🤖 AI Summary
This work addresses the challenge of reward-guided training in discrete diffusion language models, where non-differentiable sampling necessitates approximations such as continuous relaxation or straight-through estimators—both of which often introduce gradient distortion or suboptimal optimization. To overcome this limitation, the authors propose an entropy-aware dynamic gradient modulation mechanism that adaptively adjusts the gradient feedback from continuous relaxation based on the model’s predictive confidence. This approach enhances guidance efficacy while preserving semantic plausibility, effectively breaking the traditional trade-off between gradient fidelity and optimization efficiency. Evaluated on a 7B-parameter diffusion language model across three distinct reward models and three multi-skill benchmarks, the method consistently outperforms current state-of-the-art approaches.
📝 Abstract
Reward guidance has been applied to great success in the test-time adaptation of continuous diffusion models; it updates each denoising step using the gradients from a downstream reward model.

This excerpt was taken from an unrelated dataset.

a level under it means that the holes would rather be in the band. Two charges' forms may lie at different places, and what is calculated from both then includes the energy of that move. A site that has no such form, as one that traps nothing, has no value. At 30 sites of ten such defects in three compositions, r²SCAN's search was repeated with up to twice the starts and other random shakes. Of their 55 forms, 51 kept their energy within 0.05 eV. The other four differed by 0.3 to 0.5 eV (20 to 35% of r²SCAN's mean gap), two each way, so a search can miss a lower form. The two that fell were among the five traps beside F or Cl, so the level (+1/−1) may well be too high, there by 0.15 eV. A neutral vacancy at the site, with the ion at the best place that was found for an added one, is often lower than the form at −1. Built and relaxed at ten sites each, and where it kept its electrons, it was up to 0.15 eV lower for F, but 1.0 to 1.7 at five of Cl's, which would lower the level by 35 to 60% of that gap. In cells four times as large, relaxed again in r²SCAN at the lower cutoff and with no new search, 55 formation energies moved by 0.13 eV, and 39 levels by 0.12 (root mean squares; both about 9% of that gap). Those of charged added O, of two holes and of two trapped electrons moved by up to 0.5. Those figures leave out five more traps of two electrons, which were tried later as they seemed frail. Of all ten, two of the four whose filled level lay within 0.55 eV of r²SCAN's conduction edge gave their electrons to the band there, and none of the six deeper ones did. At the same structures, 16 r²SCAN levels differed in VASP by 0.04 eV, and 47 formation energies by 0.08 (root mean squares; 3 and 6% of that gap). From each method's conduction edge, 27 two-electron levels of added O, and of N, F or Cl in an O's place, lay on average 0.60 eV higher in r²SCAN than in the RPA with G₀W₀'s edge, and 0.42 higher in HSE06 (20 and 14% of G₀W₀'s gap). DD-PBE0's and HISS's differed from the RPA's by 2 and 4% of it (root mean squares). No energy or level of this defect in an amorphous film was compared with a measurement, so those and their trends with composition are unchecked. In crystals, the enthalpies of making ZnF₂ and GaF₃ from their metals' oxides and F₂, with O₂ given off, were compared with measured ones, at 298 K and with r²SCAN's harmonic modes. HSE06's were 2.5% off (0.05 eV for each F; a root mean square), within our bar of 0.2 eV, r²SCAN's and DD-PBE0's 3%, and HISS's 6%. In crystalline In₂O₃ and ZnO, r²SCAN's search found no form that traps further electrons. That agrees with measured films of In₂O₃ and (Mg,Zn)O, in which F is a shallow donor, though most of their F gives no carrier. HSE06's gap of amorphous InGaZnO₄ is 21% under measured ones, and DD-PBE0's and HISS's are 8 to 9% over."], "members": [{"member": "cell 1, site 139 (InGaZn)", "note": "Its own metals are InGa.", "r²SCAN": -0.81, "HSE06": -0.56, "DD-PBE0": -0.14, "HISS": -0.29, "HSE06, relaxed": -0.53}, {"member": "cell 1, site 88 (Ga2Zn)", "r²SCAN": -0.99, "HSE06": -0.78, "DD-PBE0": -0.36, "HISS": -0.51, "HSE06, relaxed": -0.75}, {"member": "cell 2, site 146 (GaZn2)", "r²SCAN": -0.63, "HSE06": -0.35, "DD-PBE0": 0.1, "HISS": 0.07, "HSE06, relaxed": -0.32}, {"member": "cell 2, site 80 (InGaZn2)", "note": "Its own metals are GaZn2.", "r²SCAN": -0.69, "HSE06": -0.46, "DD-PBE0": -0.03, "HISS": -0.14, "HSE06, relaxed": -0.43}, {"member": "cell 3, site 112 (GaZn3)", "note": "Its own metals are GaZn2.", "r²SCAN": -0.74, "HSE06": -0.48, "DD-PBE0": -0.05, "HISS": -0.15, "HSE06, relaxed": -0.46}, {"member": "cell 3, site 120 (GaZn3)", "note": "Its own metals are GaZn2.", "r²SCAN": -0.84, "HSE06": -0.59, "DD-PBE0": -0.15, "HISS": -0.22, "HSE06, relaxed": -0.56}, {"member": "cell 4, site 108 (InGa2Zn)", "note": "Its own metals are InGaZn. ", "r²SCAN": -0.49, "HSE06": -0.2, "DD-PBE0": 0.23, "HISS": 0.07, "HSE06, relaxed": -0.17}, {"member": "cell 4, site 70 (GaZn2)", "r²SCAN": -0.79, "HSE06": -0.48, "DD-PBE0": -0.04, "HISS": -0.09, "HSE06, relaxed": -0.39}, {"member": "cell 5, site 106 (GaZn3)", "note": "Its own metals are GaZn2.", "r²SCAN": -0.76, "HSE06": -0.49, "DD-PBE0": -0.05, "HISS": -0.1, "HSE06, relaxed": -0.46}, {"member": "cell 5, site 132 (InGaZn2)", "note": "Its own metals are InZn2.", "r²SCAN": -0.67, "HSE06": -0.42, "DD-PBE0": 0.02, "HISS": -0.03, "HSE06, relaxed": -0.41}, {"member": "cell 6, site 73 (Ga2Zn2)", "note": "Its own metals are GaZn2.", "r²SCAN": -0.52, "HSE06": -0.25, "DD-PBE0": 0.17, "HISS": 0.08, "HSE06, relaxed": -0.23}, {"member": "cell 6, site 96 (In3Zn)", "note": "Its own metals are In3.", "r²SCAN": -1.39, "HSE06": -1.15, "DD-PBE0": -0.72, "HISS": -0.81, "HSE06, relaxed": -1.13}, {"member": "cell 7, site 73 (Zn4)", "note": "Its own metals are Zn3.", "r²SCAN": -0.79, "HSE06": -0.56, "DD-PBE0": -0.16, "HISS": -0.34, "HSE06, relaxed": -0.54}, {"member": "cell 7, site 91 (Zn4)", "note": "Its own metals are Zn3.", "r²SCAN": -0.85, "HSE06": -0.6, "DD-PBE0": -0.18, "HISS": -0.31, "HSE06, relaxed": -0.58}, {"member": "cell 8, site 103 (Ga2Zn)", "note": "Its own metals are Ga2.", "r²SCAN": -0.21, "HSE06": 0.07, "DD-PBE0": 0.51, "HISS": 0.42, "HSE06, relaxed": 0.09}, {"member": "cell 8, site 132 (GaZn3)", "note": "Its own metals are Zn3.", "r²SCAN": -0.87, "HSE06": -0.62, "DD-PBE0": -0.18, "HISS": -0.23, "HSE06, relaxed": -0.59}], "agreement": {"margin": 0.05, "all methods": {"on_each_member's_sign": {"agree": 7, "disagree": 4, "too_close_to_tell": 5}, "on_each_pair's_order": {"agree": 90, "disagree": 2, "too_close_to_tell": 28}}, "HSE06 against r²SCAN": {"on_each_member's_sign": {"agree": 15, "disagree": 1}, "on_each_pair's_order": {"agree": 97, "disagree": 0, "too_close_to_tell": 23}, "mean_difference": 0.258, "mean_absolute_difference_as_percent_of_the_mean_size": 34.2, "mean_absolute_difference_in_changes_between_members_as_percent_of_their_mean_size": 10.8}, "DD-PBE0 against r²SCAN": {"on_each_member's_sign": {"agree": 7, "disagree": 4, "too_close_to_tell": 5}, "on_each_pair's_order": {"agree": 95, "disagree": 0, "too_close_to_tell": 25}, "mean_difference": 0.688, "mean_absolute_difference_as_percent_of_the_mean_size": 91.4, "mean_absolute_difference_in_changes_between_members_as_percent_of_their_mean_size": 14.3}, "HISS against r²SCAN": {"on_each_member's_sign": {"agree": 11, "disagree": 4, "too_close_to_tell": 1}, "on_each_pair's_order": {"agree": 93, "disagree": 2, "too_close_to_tell": 25}, "mean_difference": 0.591, "mean_absolute_difference_as_percent_of_the_mean_size": 78.6, "mean_absolute_difference_in_changes_between_members_as_percent_of_their_mean_size": 31.8}, "HSE06, relaxed against r²SCAN": {"on_each_member's_sign": {"agree": 15, "disagree": 1}, "on_each_pair's_order": {"agree": 93, "disagree": 0, "too_close_to_tell": 27}, "mean_difference": 0.286, "mean_absolute_difference_as_percent_of_the_mean_size": 38.0, "mean_absolute_difference_in_changes_between_members_as_percent_of_their_mean_size": 14.4}}}, {"quantity": "the formation energy at charge −1, in eV", "methods_and_checks": ["Plane-wave PAW DFT in our DFT code, in periodic amorphous cells of about 72 metal atoms that a learned potential quenched and r²SCAN relaxed. r²SCAN found the structures, and the hybrids are single points there. DD-PBE0 has 1/ε∞ of exact exchange, and HISS is a double range-separated hybrid. Each site is an O that was chosen at random, apart from its cell's others. \"HSE06, relaxed\" is no single point, but has each structure converged again in HSE06. At each charge DFT relaxed starting structures about the site. Where a first round of those gave a form of the wanted sort, with an even number of electrons, a learned potential proposed more. The lowest form of that sort was taken, which needn't be the lowest in the cell. Where hops were searched, it then settled, step by step, into any lower minimum that it reaches, with its charge kept, over less than 0.2 eV or before any hop. The film wasn't annealed about it. At +1 it's the ion F⁻ at the chosen O's site, or within 2.5 Å of it. At −1, r²SCAN searched for a form that traps two further electrons on metals, of which one lies within 4.2 Å of that site or of the ion. Its starts had the ion at or beside its site, so its parting into a neutral vacancy and a distant ion wasn't searched. Where there is none, or the level (+1/−1) lies over the conduction edge, it's a shallow donor as far as this search shows, and any such trap is at most metastable. Charge 0 wasn't searched, since all three traps of one electron that we tested gave it to the band in a larger cell. A formation energy has the Fermi level at the same method's conduction edge, counts F from ½F₂ and O from ½O₂ at rest, and has Kumagai and Oba's correction for a charge's images. A level (q/q′) is the Fermi level at which those charges' lowest forms tie. Unless they say otherwise, levels are counted from the same method's conduction edge in the perfect cell, with its atoms at rest, so a positive one is in the band. The valence edge is that cell's highest filled level, and a level under it means that the holes would rather be in the band. Two charges' forms may lie at different places, and what is calculated from both then includes the energy of that move. A site that has no such form, as one that traps nothing, has no value. At 30 sites of ten such defects in three compositions, r²SCAN's search was repeated with up to twice the starts and other random shakes. Of their 55 forms, 51 kept their energy within 0.05 eV. The other four differed by 0.3 to 0.5 eV (20 to 35% of r²SCAN's mean gap), two each way, so a search can miss a lower form. The two that fell were among the five traps beside F or Cl, so the level (+1/−1) may well be too high, there by 0.15 eV. A neutral vacancy at the site, with the ion at the best place that was found for an added one, is often lower than the form at −1. Built and relaxed at ten sites each, and where it kept its electrons, it was up to 0.15 eV lower for F, but 1.0 to 1.7 at five of Cl's, which would lower the level by 35 to 60% of that gap. In cells four times as large, relaxed again in r²SCAN at the lower cutoff and with no new search, 55 formation energies moved by 0.13 eV, and 39 levels by 0.12 (root mean squares; both about 9% of that gap). Those of charged added O, of two holes and of two trapped electrons moved by up to 0.5. Those figures leave out five more traps of two electrons, which were tried later as they seemed frail. Of all ten, two of the four whose filled level lay within 0.55 eV of r²SCAN's conduction edge gave their electrons to the band there, and none of the six deeper ones did. At the same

We study reward guidance for discrete diffusion language models, where one cannot differentiate through the natural outputs of the model because they are discrete tokens. Existing approaches either replace these discrete tokens with continuous relaxations, or employ techniques like the straight-through estimator. In this work, we show the downsides of both these methods. The former degrades gradient feedback because the reward model has never been trained with continuous inputs. The latter involves incorrect optimization because the gradient evaluated at discrete tokens is used to update continuous logits. Our key innovation is to go beyond this tradeoff by introducing a novel mechanism called EntRGi: Entropy aware Reward Guidance that dynamically regulates the gradients from the reward model. By modulating the continuous relaxation using the model's confidence, our approach substantially improves reward guidance while providing reliable inputs to the reward model. We empirically validate our approach on a 7B-parameter diffusion language model across 3 diverse reward models and 3 multi-skill benchmarks, showing consistent improvements over state-of-the-art methods.